Is the Cloud Right for Your District?
“Today, we tend to default to the cloud as being better than having on-premises storage,” Tourney said. “Plus, the subscription, pay-as-you-go model makes it more attractive from a finance point of view and for adoption.”
However, Tourney noted that while there are benefits to the cloud such as savings on maintenance, administration and internal operations costs, it is not always right for every school.
He recommended that schools take time to determine what features they want and how well those new features would work with existing cameras.
“A lot of the cloud-based solutions out there are very closed systems,” he said. “You can very easily lock yourself into something that you have to forklift upgrade into, and if you want to move away from it, you’ve got to forklift to move out.”
READ MORE: How can school districts shift to the cloud successfully?
While it might be advantageous for large schools to manage their video surveillance system on-premises, smaller schools might not want to manage the infrastructure and could do well with a cloud option, Tourney said. However, he noted that a hybrid approach could work for districts that have a combination of large and small schools.

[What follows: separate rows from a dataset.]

Calculated properties

Task: estimate the DFT-PBE result for Ca2AuN (Fm-3m) (remark: doubtful: the gap is so narrow that the bands may be inverted).
Answer: hole conductivity effective mass (directional harmonic mean) 0.224 m_0

Q: What does LAK give for CSi₂O₆ (C2)?
A: The hole conductivity effective mass (directional harmonic mean) is 2.774 m_0.

Task: estimate the DFT (LDA) result for cubic perovskite caesium lead fluoride.
Answer: hole conductivity effective mass (directional harmonic mean) 0.324 m_0

Q: What does DFT-PBEsol give for aluminium orthovanadate (I4₁/a)?
A: The hole conductivity effective mass (directional harmonic mean) is 1.440 m_0.

Q: What does DFT-PBE give for Cs2KInI6 (Fm-3m) (+2.4% biaxial strain in the (001) plane, other dimensions held) (remark: doubtful)?
A: The hole conductivity effective mass (directional harmonic mean) is 1.311 m_0.

Q: What does SCAN give for KH₂PO₃Te (Cm) (+2.4% uniaxial strain along [010], other dimensions held) (remark: doubtful)?
A: The hole conductivity effective mass (directional harmonic mean) is 1.654 m_0.

Task: estimate the optB88-vdW result for LiCuIBr (P3m1) (remark: doubtful).
Answer: hole conductivity effective mass (directional harmonic mean) 0.709 m_0

Task: estimate the DFT-PBEsol result for ordered CuIn₀.₇₅Al₀.₂₅O₂ (P2/m) (+1% uniaxial strain along [001], other dimensions held) (remark: doubtful).
Answer: hole conductivity effective mass (directional harmonic mean) 3.085 m_0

“Don’t fall for product pitches,” he said. “Look for a solution that adapts to your needs as opposed to you adapting to the solution.”
Do All Parts of Your Ecosystem Talk to Each Other?
Tourney noted that in the old days of physical security, many parts of the platform were isolated. Today, the physical security space has caught up with the rest of the world. Instead of closed proprietary systems, many software programs now include an application programming interface that can be used to integrate products from different vendors, which ultimately works to the school’s benefit.
“We want to get as much value out of a physical security investment as possible,” he said. “We want systems that talk to each other. We want to be able to automate.”